4. **Long-running processes still need failure design** — a stuck orchestration instance is an operational incident, not a cosmetic problem.
5. **Work Item due dates are on business days, not calendar days by default** — test with your org's business-hours configuration; surprise escalation timing is a common go-live bug.
6. **Orchestration Error Email goes to the Process Automation user** — audit the mailbox annually; orchestration errors are harder to notice than Flow fault emails.
7. **In-flight instances survive a Flow version update ONLY if the new version is backward-compatible** — breaking stage/step changes require explicit migration logic. Plan deprecation windows.
8. **Per-org concurrent-orchestration limits exist** — consult Salesforce Help for current caps (they vary by edition and have changed across releases); design load-shedding if approaching limits.
9. **Work items do not auto-close on record deletion** — delete the triggering record and the work item lingers in "In Progress" forever. Build a cleanup job or set explicit completion handlers.
10. **Orchestration invoked from record-triggered Flow still fires per record** — a bulk insert triggers one Orchestration instance per record. Scale accordingly.

## Proactive Triggers

Surface these WITHOUT being asked:

- **Orchestration used for single-user, single-save automation** → Flag as High. This is overkill; convert to standard record-triggered Flow.
- **Work items with no assignee rule (all go to a default queue with no members)** → Flag as Critical. Work will pile up in the void.
- **No custom list view for pending work items** → Flag as High.

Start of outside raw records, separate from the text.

Se 12.231 2.969 0.135
Se 8.702 -3.203 0.208
Se 5 2.913 0.279
Na 18.082 0.609 0.592
Na 10.627 0.753 0.789
Na 3.141 0.615 1.093
Se 12.936 -1.169 1.483
Se 5.645 -1.121 1.65
Se 9.176 4.97 1.565
Ge 12.634 3.115 2.324
Ge 9.066 -3.137 2.532
Ge 5.521 3.184 2.548
Se 11.152 -4.222 2.781
Se 7.699 2.233 2.778
Se 14.848 2.217 2.766
Se 16.687 -0.81 2.875
Ge 14.395 -0.092 3.018
Se 9.428 -0.847 3.114
Ge 7.134 -0.072 3.179
Ge -0.371 -0.26 3.334
Se 1.981 -0.91 3.441
Se 11.058 2.11 3.821
Se 7.376 -4.072 3.859
Se 3.883 2.15 3.873
Se 13.539 -0.694 5.144
Se 6.256 -0.665 5.295
Se 9.752 5.65 5.31
Ga 12.511 1.444 5.6
Ga 8.759 -4.789 5.737
Ga 5.273 1.494 5.752
Se 10.295 -2.944 6.117
Se 6.9 3.199 6.159
Se 3.176 -3.02 6.311
Na 15.993 -0.816 6.761
Na 8.686 -0.602 6.948
Na 1.381 -0.738 6.982
Se 3.677 1.113 7.527
Se 11.059 1.141 7.508
Se 7.246 -5.058 7.571
Ge 10.75 -3.151 8.415
Ge 7.011 3.241 8.55
Ge 3.507 -3.161 8.628
Se 12.969 -2.256 8.647
Se 9.185 4.221 8.771
Se 5.649 -2.12 8.876
Ge 12.503 0.049 9.039
Se 14.776 0.852 8.992
Ge 5.107 0.182 9.175
Se 7.379 0.924 9.168
Se 0.106 0.86 9.274
Ge -2.272 0.211 9.557
Se 9.134 -2.057 9.719
Se 5.301 4.148 9.682
Se 1.815 -2.183 9.934
Se 11.623 0.612 11.156
Se 7.747 -5.5 11.29
Se 4.171 0.725 11.267
Ga 10.525 -1.488 11.609
Ga 3.221 -1.438 11.764

One Ga vacancy (Ga5Ge12Na6Se36, charge -2, atomic moments summing to 0.6 μB), loosely relaxed in r2SCAN+rVV10:
59
Lattice="10.868 -6.2864 -0.2567 10.868 6.2864 -0.2567 -3.8904 0 11.9963" pbc="T T T"
Se 8.751 -3.176 0.184
Na 18.316 0.463 0.285
Se 4.994 2.869 0.282
Se 11.521 3.33 0.354
Na 10.577 0.626 0.757
Na 3.147 0.663 1.103
Se 12.909 -1.2 1.414
Se 5.625 -1.147 1.627
Se 9.39 4.883 1.639
Ge 9.045 -3.132 2.512
Se 14.695 2.22 2.466
Ge 12.483 3.161 2.455
Ge 5.473 3.173 2.558
Se 11.172 -4.165 2.763
Se 16.665 -0.794 2.803
Se 7.631 2.184 2.821
Ge 14.351 -0.091 2.931
Se 9.387 -0.848 3.137
Ge 7.087 -0.116 3.179
Ge -0.228 -0.182 3.421
Se 2.081 -0.897 3.499
Se 7.38 -4.126 3.816
Se 10.996 2.117 3.949
Se 3.845 2.199 3.936
Se 13.566 -0.656 5.089
Se 6.205 -0.682 5.288
Se 9.771 5.682 5.32
Ga 12.544 1.456 5.646
Ga 8.754 -4.756 5.738
Ga 5.273 1.498 5.774
Se 10.297 -2.921 6.09
Se 6.932 3.18 6.194
Se 3.215 -3.013 6.301
Na 16.01 -0.858 6.751
Na 8.671 -0.583 6.925
Na 1.39 -0.777 7.064
Se 11.079 1.134 7.528
Se 7.244 -5.079 7.561
Se 3.697 1.112 7.559
Ge 10.781 -3.158 8.378
Ge 3.566 -3.176 8.616
Se 12.996 -2.265 8.616
Ge 7.051 3.224 8.586
Se 5.692 -2.121 8.89
Se 9.21 4.221 8.853
Ge 12.522 0.03 9.033
Se 14.804 0.825 8.963
Ge 5.127 0.178 9.199
Se 7.41 0.914 9.227
Se 0.122 0.863 9.267
Ge -2.255 0.236 9.555
Se 9.18 -2.037 9.665
Se 5.356 4.131 9.752
Se 1.85 -2.221 9.908
Se 11.698 0.567 11.18
Se 7.774 -5.405 11.277
Se 4.148 0.719 11.269
Ga 10.549 -1.523 11.571
Ga 3.221 -1.45 11.75

One Ge vacancy (Ga6Ge11Na6Se36, charge -4), loosely relaxed in r2SCAN+rVV10:
59
Lattice="10.868 -6.2864 -0.2567 10.868 6.2864 -0.2567 -3.8904 0 11.9963" pbc="T T T"
Ga 10.51 4.753 -0.166
Ga 7.228 -1.467 -0.123
Se 12.269 3.082 0.197
Se 8.821 -3.191 0.322
Se 4.952 2.923 0.318
Na 18.013 0.744 0.635
Na 10.623 0.816 1.051
Na 3.084 0.748 1.215
Se 12.884 -1.159 1.467
Se 8.999 5.042 1.503
Se 5.648 -1.081 1.638
Ge 12.708 3.397 2.502
Se 14.828 2.207 2.648
Ge 5.477 3.219 2.588
Ge 9.185 -3.15 2.681
Se 7.626 2.227 2.768
Se 16.651 -0.78 2.905
Se 11.187 -4.095 3.049
Ge 14.351 -0.062 2.977
Ge 7.047 -0.041 3.236
Se 9.317 -0.778 3.251
Se 2.375 -0.806 3.455
Se 11.075 2.207 3.77
Se 7.382 -3.967 3.966
Se 3.8 2.284 3.958
Se 13.542 -0.595 5.148
Se 9.522 5.293 5.246
Se 6.163 -0.622 5.349
Ga 8.881 -5.148 5.537
Ga 12.458 1.522 5.588
Ga 5.186 1.533 5.799
Se 10.635 -3.386 5.999
Na 1.255 -0.361 6.154
Se 6.774 3.3 6.153
Se 3.017 -2.884 6.366
Na 8.912 -0.962 6.418
Na 16.08 -0.612 6.686
Se 10.948 1.076 7.439
Se 7.394 -4.997 7.583
Se 3.652 1.109 7.621
Ge 10.719 -3.274 8.374
Ge 7.124 3.118 8.476
Ge 3.43 -3.145 8.654
Se 12.895 -2.244 8.709
Se 5.618 -2.204 8.878
Se 9.249 4.072 8.859
Ge 12.388 0.044 9.019
Se 7.437 0.798 8.998
Se 14.67 0.837 8.96
Ge 5.138 0.113 9.178
Ge -2.174 0.101 9.413
Se 0.156 0.762 9.408
Se 9.088 -2.18 9.726
Se 5.436 4.037 9.771
Se 1.855 -2.205 10.102
Se 11.515 0.63 11.13
Se 7.722 -5.694 11.24
Se 4.298 0.693 11.303
Ga 10.469 -1.5 11.586

One Ge vacancy (Ga6Ge11Na6Se36, charge -3, atomic moments summing to 0.6 μB), loosely relaxed in r2SCAN+rVV10:
59
Lattice="10.868 -6.2864 -0.2567 10.868 6.2864 -0.2567 -3.8904 0 11.9963" pbc="T T T"
Ga 7.235 -1.481 -0.119
Ga 10.615 4.831 -0.069
Se 12.312 3.116 0.202
Se 8.842 -3.195 0.304
Se 4.994 2.944 0.328
Na 17.952 0.812 0.75
Na 10.671 0.805 0.994
Na 3.179 0.713 1.158
Se 12.878 -1.187 1.462
Se 5.685 -1.115 1.671
Se 9.082 5.136 1.659
Ge 12.767 3.395 2.512
Ge 5.464 3.211 2.615
Ge 9.18 -3.111 2.653
Se 14.851 2.175 2.664
Se 16.629 -0.793 2.947
Se 7.612 2.232 2.864
Se 11.156 -4.116 3.031
Ge 14.33 -0.089 2.986
Se 9.349 -0.765 3.252
Ge 7.067 -0.052 3.259
Se 2.403 -0.79 3.442
Se 11.115 2.192 3.735
Se 7.351 -3.896 3.945
Se 3.787 2.278 3.976
Se 9.394 5.317 4.776
Se 13.493 -0.605 5.144
Ga 8.856 -5.089 5.439
Se 6.2 -0.59 5.385
Ga 12.434 1.513 5.605
Ga 5.157 1.532 5.825
Se 10.703 -3.485 5.924
Na 1.166 -0.361 6.057
Se 6.678 3.336 6.264
Se 2.939 -2.859 6.387
Na 8.946 -1.012 6.414
Na 15.972 -0.614 6.731
Se 10.907 1.058 7.437
Se 7.441 -5.107 7.495
Se 3.648 1.094 7.655
Ge 10.727 -3.294 8.339
Ge 7.084 3.116 8.569
Ge 3.398 -3.14 8.66
Se 12.895 -2.239 8.67
Se 9.244 4.084 8.776
Se 5.592 -2.216 8.888
Ge 12.37 0.043 9.007
Se 14.649 0.846 8.964
Se 7.442 0.803 9.061
Ge 5.146 0.106 9.2
Ge -2.118 0.098 9.403
Se 0.199 0.745 9.387
Se 9.096 -2.21 9.705
Se 5.451 4.07 9.926
Se 1.841 -2.227 10.132
Se 11.512 0.611 11.126
Se 7.757 -5.628 11.208
Se 4.306 0.67 11.324
Ga 10.466 -1.516 11.578

One interstitial Se atom (Ga6Ge12Na6Se37, charge -2), loosely relaxed in r2SCAN+rVV10:
61
Lattice="10.868 -6.2864 -0.2567 10.868 6.2864 -0.2567 -3.8904 0 11.9963" pbc="T T T"
Se 12.4 3.051 0.147
Se 8.667 -3.251 0.177
Se 5.211 2.973 0.219
Na 17.912 0.67 0.551
Na 10.722 0.659 0.751
Na 3.326 0.801 1.27
Se 12.969 -1.213 1.472
Se 9.289 5.087 1.547
Se 5.63 -1.107 1.587
Ge 8.97 -3.124 2.489
Ge 12.697 3.21 2.468
Se 14.848 2.171 2.646
Ge 5.555 3.145 2.561
Se 11.105 -4.119 2.78
Se 7.721 2.181 2.849
Se 16.72 -0.822 2.901
Ge 14.418 -0.146 3.011
Se 9.349 -0.85 3.107
Ge 7.069 -0.079 3.167
Ge -0.25 -0.12 3.455
Se 2.038 -0.844 3.621
Se 7.246 -4.032 3.791
Se 11.096 2.073 3.767
Se 3.778 2.295 3.875
Se 13.517 -0.726 5.115
Se 6.101 -0.685 5.234
Se 9.436 5.636 5.16
Ga 12.556 1.427 5.591
Ga 8.563 -4.75 5.69
Ga 5.069 1.438 5.75
Se 1.64 1.651 5.792
Se 9.768 -2.726 6.184
Se 3.244 -3.068 6.294
Se 6.79 3.074 6.315
Na 15.908 -0.926 6.771
Na 1.158 -0.986 6.878
Na 8.424 -0.314 6.912
Se 3.386 1.065 7.372
Se 10.994 1.2 7.414
Se 7.153 -5.223 7.593
Ge 10.605 -3.124 8.331
Se 12.804 -2.192 8.517
Ge 3.586 -3.158 8.621
Ge 7.207 2.969 8.64
Se 9.297 4.124 8.793
Se 5.732 -2.268 8.984
Ge 12.367 0.099 8.989
Se 14.661 0.799 8.986
Ge 5.273 0.193 9.094
Se 0.106 0.872 9.13
Ge -2.154 0.116 9.354
Se 7.759 0.827 9.451
Se 9.067 -2.271 9.881
Se 1.856 -2.201 9.901
Se 5.497 4.029 9.874
Se 11.479 0.61 11.106
Se 7.895 -5.634 11.248
Se 4.329 0.66 11.314
Ga 10.581 -1.575 11.614
Ga 3.261 -1.4 11.714
Ga 6.905 4.785 11.698

One interstitial Se atom (Ga6Ge12Na6Se37, charge -1, atomic moments summing to 0.6 μB), relaxed in r2SCAN+rVV10:
61
Lattice="10.868 -6.2864 -0.2567 10.868 6.2864 -0.2567 -3.8904 0 11.9963" pbc="T T T"
Se 12.316 2.969 0.111
Se 8.708 -3.236 0.21
Se 5.199 3.022 0.217
Na 17.859 0.729 0.524
Na 10.658 0.604 0.791
Na 3.355 0.8 1.165
Se 12.952 -1.215 1.488
Se 9.223 5.094 1.504
Se 5.636 -1.121 1.61
Ge 12.662 3.164 2.417
Ge 8.978 -3.12 2.533
Ge 5.559 3.191 2.54
Se 14.827 2.188 2.649
Se 11.108 -4.15 2.802
Se 7.703 2.184 2.81
Se 16.711 -0.79 2.903
Ge 14.402 -0.132 3.016
Se 9.353 -0.848 3.167
Ge 7.07 -0.078 3.178
Se 2.053 -0.874 3.428
Ge -0.255 -0.17 3.383
Se 11.067 2.112 3.776
Se 3.823 2.283 3.842
Se 7.259 -4.011 3.852
Se 13.512 -0.697 5.131
Se 9.479 5.601 5.122
Se 6.097 -0.624 5.264
Ga 12.537 1.456 5.589
Ga 8.626 -4.791 5.691
Ga 5.143 1.54 5.735
Se 1.729 1.437 5.902
Se 9.987 -2.849 6.161
Se 6.833 3.195 6.238
Se 3.188 -3.003 6.304
Na 15.937 -0.836 6.751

Operations can't monitor what they can't see.
- **Orchestration Error Email recipient is inactive or unset** → Flag as Critical. Stage failures disappear silently.
- **Background step with no fault-handling branch** → Flag as High. Failed step = stuck instance forever.
- **Stage name that doesn't match a business-owner's vocabulary** → Flag as Medium. Naming debt; fix during design reviews.
- **Orchestration replacing a simple Approval Process (single-step, single-assignee)** → Flag as Medium. Re-evaluate; the simpler tool may fit better.
- **No plan for handling stuck in-flight instances during a Salesforce release upgrade** → Flag as High. Regression risk on release day.

## Output Artifacts

| Artifact | Description |
|---|---|
| Orchestration fit assessment | Recommendation on whether Flow Orchestration is justified vs alternatives |
| Stage-and-step model | Proposed process milestones, work items, background boundaries, transitions |
| Monitoring plan | Work-item list views, dashboards, stuck-instance alerts, error-email routing |
| Migration plan (when applicable) | Step-by-step migration from legacy Approval Process (via `automation-migration-router`) |

## Related Skills

- **flow/fault-handling** — use when error-routing and recovery are the immediate concern inside a step or subflow.
- **flow/auto-launched-flow-patterns** — the background-step flows that Orchestration invokes live here.
- **flow/subflows-and-reusability** — when Orchestration stages should factor work into reusable subflows.
- **admin/approval-processes** — use when the process is really about approval routing rather than broader orchestration.
- **apex/async-apex** — use when the system-work portions need more control than Flow should carry.
- **standards/decision-trees/automation-selection.md** — upstream decision tree routing Orchestration vs alternatives.